The second owners did what many homeowners in the 1950s did: tried to modernize the home. That meant tearing out built-in bookcases and a fireplace and adding a picture window to the living room, ripping out an original staircase, and trying to impose a colonial design on the Arts & Crafts-style residence.
The third owners, Mary and Roger Walters, have lived in the home for almost 30 years, and during that time, they have done their best to return the house to its roots while modernizing it for their family.
“Our goal has always been to honor the original architecture,” noted Mary.

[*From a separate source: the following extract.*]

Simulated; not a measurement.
{"formula": "C10H16O5", "space_group": "P-1", "property": "Bader charges", "method": {"name": "r²SCAN+rVV10, with Bader's analysis of the density", "program": "our DFT code", "known_error": "In our tests on over 100 crystals, our DFT code's and VASP's mean charges of an element differed by 0.01 e in the median, and by about 0.3 e at most, in perchlorates, where our DFT code's match a calculation with all the electrons."}, "notes": ["Sites are numbered by element in the order of the structure's list, and are given only where an element's atoms differ by 0.05 e or more.", "A Bader charge is not an oxidation state: in a salt it's usually smaller, and in an alloy it also counts how the atoms share the space.", "Our own script averages the atoms' charges, and gives any maximum of the density on a bond between two like atoms of a non-metal or metalloid to those atoms.", "The remaining notes are on the crystal's structure and ground state.", "In a crystal of molecules, the gap in r²SCAN+rVV10 was typically 35 to 45% narrower than by G₀W₀ in our tests."], "values": {"mean_charges_e": {"C": 0.43, "H": 0.11, "O": -1.21}, "charges_of_unlike_sites_e": {"C1": 0.02, "C2": 0.55, "C3": -0.02, "C4": 0.0, "C5": 0.02, "C6": 0.02, "C7": 0.51, "C8": 1.65, "C9": 1.63, "C10": -0.03, "H1": 0.03, "H2": 0.03, "H3": 0.06, "H4": 0.03, "H5": 0.05, "H6": 0.01, "H7": 0.05, "H8": 0.01, "H9": 0.02, "H10": 0.04, "H11": 0.01, "H12": 0.02, "H13": 0.65, "H14": 0.66, "H15": 0.01, "H16": 0.04, "O1": -1.09, "O2": -1.26, "O3": -1.26, "O4": -1.22, "O5": -1.23}, "mean_basin_volumes_Å3": {"C": 7.2, "H": 6.0, "O": 16.0}}, "structure": {"cell": {"a": 6.245, "b": 6.399, "c": 13.887, "alpha": 86.62, "beta": 89.63, "gamma": 64.22}, "sites": [["C", "2i", 0.0119, 0.4875, 0.3338], ["C", "2i", 0.0453, 0.2581, 0.6559], ["C", "2i", 0.1587, 0.7639, 0.3956], ["C", "2i", 0.1563, 0.0504, 0.911], ["C", "2i", 0.1612, 0.5392, 0.735], ["C", "2i", 0.1618, 0.4134, 0.8319], ["C", "2i", 0.2236, 0.1528, 0.821], ["C", "2i", 0.2622, 0.1391, 0.5926], ["C", "2i", 0.3219, 0.4368, 0.9065], ["C", "2i", 0.485, 0.0089, 0.7987], ["H", "2i", -0.0129, 0.5949, 0.5952], ["H", "2i", -0.029, 0.1565, 0.9277], ["H", "2i", -0.0165, 0.4908, 0.862], ["H", "2i", 0.1208, 0.9467, 0.3989], ["H", "2i", 0.1106, 0.723, 0.7444], ["H", "2i", 0.1925, 0.4038, 0.3064], ["H", "2i", 0.1884, 0.681, 0.4684], ["H", "2i", 0.1787, 0.8759, 0.8983], ["H", "2i", 0.2671, 0.0414, 0.9729], ["H", "2i", 0.3199, 0.6759, 0.3549], ["H", "2i", 0.3393, 0.4694, 0.7052], ["H", "2i", 0.4025, 1.0034, 0.1392], ["H", "2i", 0.4125, 0.4977, 0.0731], ["H", "2i", 0.4749, 0.8504, 0.5458], ["H", "2i", 0.4544, 0.9178, 0.2626], ["H", "2i", 0.4883, 0.1659, 0.2161], ["O", "2i", 0.0694, 0.137, 0.7475], ["O", "2i", 0.2838, 0.4288, 0.9935], ["O", "2i", 0.3342, 0.2516, 0.5377], ["O", "2i", 0.35, 0.9117, 0.5965], ["O", "2i", 0.503, 0.4681, 0.8721]], "relaxed_in": "r²SCAN+rVV10", "starting_structure": "a measured one from the Crystallography Open Database"}, "ground_state": {"method": "r²SCAN+rVV10", "program": "our DFT code", "energy_above_hull_meV_per_atom": 127, "magnetic_order": "none"}, "notes_on_the_results": {"notes": ["The remaining notes are on the crystal's structure and ground state.", "Its volume ends 5% smaller than in the measured structure from which it began. The calculation leaves out thermal and zero-point expansion."]}, "run_times": {"this_property": ["Our DFT code, r²SCAN+rVV10 single point with Bader charges (62 atoms, 96 k-points): 38 s on 16 vCPUs (Intel Xeon)."]}}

Joanne Kelly, who is listing the home for $1,499,000 for Gagliardo Realty, said the six-bedroom home captures the best of both worlds.
“You want the modern conveniences to be architecturally true to the house. They’ve really done a great job with that here.”
Mary states that they have taken great care and a great deal of time restoring the home with an eye to Buck’s original concepts.
“We have all of the original architect’s plans and drawings as well as the carpenter’s notes,” she said, “so we’ve had a lot of documentation to work with.”
“People now have a more sensitive eye toward history that they didn’t have in the 1950s,” she observed. “Luckily, the previous owners did leave one original bookcase in the music room, and we used that to recreate built-ins throughout the first floor. Altamira Art Glass restored all of the art glass to match the panes in that original built-in.”
Throughout the first floor, the Rogers had Amish-crafted bookcases and woodwork made to replicate the original woodwork, picking up on the floating panel design of that one original bookcase.
Mary points out the raised panel detailing in the living room, veranda, office, and music room. “We think it harmonizes the rooms to have that motif repeated. We take a great deal of pride in that detail.”
The Rogers worked with River Forest designer Mark Menna to both modernize the home and return some of its historic features, emphasizing the home’s architectural features while making it comfortable for their family.
Menna’s work can be seen in some of the home’s bathrooms, including an entryway powder room that features Amish-built cabinetry and statuary marble. In the dining room, Menna was called on to solve the mystery of what should have been.
“The second owners had ripped out the original molding and put up veneer,” Mary recalled. “It was a puzzle to figure out how to replicate the vertical lines of the original molding. Mark figured it out. He found some of the outlines of the original panels and reconstructed it. This is a simplified rectilinear house, so you can figure things out mathematically.”
While the home is sizeable (approximately 7,000 square feet), one of the attributes Mary Rogers enjoys the most is its livability. “Like many Arts & Crafts houses, you come in through a hidden front entry and the home opens up to you. The continued flow leads you through the home. The radial floor plan, very typical of Arts & Crafts design, makes this a wonderful space.”
The home twice has been featured on Wright Plus, and the Rogers have also opened their home for the Parenthesis Kitchen Walk, as well as the Infant Welfare Society Christmas House Walk. A butler’s pantry for serving, plus a veranda that spans the width of the home makes the first floor conducive to entertaining, and Mary said the circular floor plan adds to the ambiance.
“With all the doors open, you can fit over a hundred people on the first floor and not feel crowded. When the Infant Welfare Society brought in a piano player, it just filled the house with music. You get a great sound and a great feeling in here.”